### EXTRACT TO READ:

3. Small Business eCommerce Websites
RM300 – RM4,500+ / month
Online stores require more hands-on management due to revenue risk.
Usually includes:
- Product uploads and updates
- Payment gateway monitoring
- Security hardening
- Backup and recovery
- Performance optimization
- Bug fixes related to checkout or inventory
If your website makes money, cutting corners here is dangerous.
4. Corporate or High-Traffic Websites
RM2,000 – RM20,000+ / month
Used by companies with large audiences, integrations or complex systems.
Often includes:
- Dedicated technical support
- Advanced performance optimization
- SEO and analytics reporting
- Custom feature development
- Load testing and uptime SLAs
- Marketing and CRO collaboration
At this level, website management is a strategic investment, not a cost.
What Affects Website Management Cost?
1. Scope of Work
The more responsibilities you offload, the higher the cost:
- Content updates
- SEO improvements
- Security monitoring
- Speed optimization
- eCommerce operations
- Custom features (booking systems, portals, forms)
“Just keep it running” is cheap. “Help it grow and convert” is not.

### GOAL OF THE EXERCISE:
Using the text on website management costs, answer these questions:
1. Why do online stores require more hands-on management?
2. What is the monthly price range given for corporate or high-traffic websites?
3. Which three kinds of custom features are named in brackets under "Scope of Work"?

### MATERIAL PROVIDED:
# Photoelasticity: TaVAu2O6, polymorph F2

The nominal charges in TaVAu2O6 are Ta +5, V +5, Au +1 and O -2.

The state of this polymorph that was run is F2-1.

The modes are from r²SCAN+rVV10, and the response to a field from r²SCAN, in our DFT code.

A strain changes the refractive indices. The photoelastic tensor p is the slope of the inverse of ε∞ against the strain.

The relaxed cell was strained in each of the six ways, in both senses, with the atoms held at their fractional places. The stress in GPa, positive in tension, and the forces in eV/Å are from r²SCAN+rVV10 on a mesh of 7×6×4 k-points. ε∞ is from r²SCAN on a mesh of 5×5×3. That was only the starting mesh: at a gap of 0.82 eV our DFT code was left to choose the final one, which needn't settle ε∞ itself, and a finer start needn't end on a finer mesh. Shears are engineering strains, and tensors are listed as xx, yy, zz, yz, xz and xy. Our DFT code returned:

### RESPONSE FOR THIS EXERCISE:
1. Because of revenue risk.
2. RM2,000 – RM20,000+ per month.
3. Booking systems, portals and forms.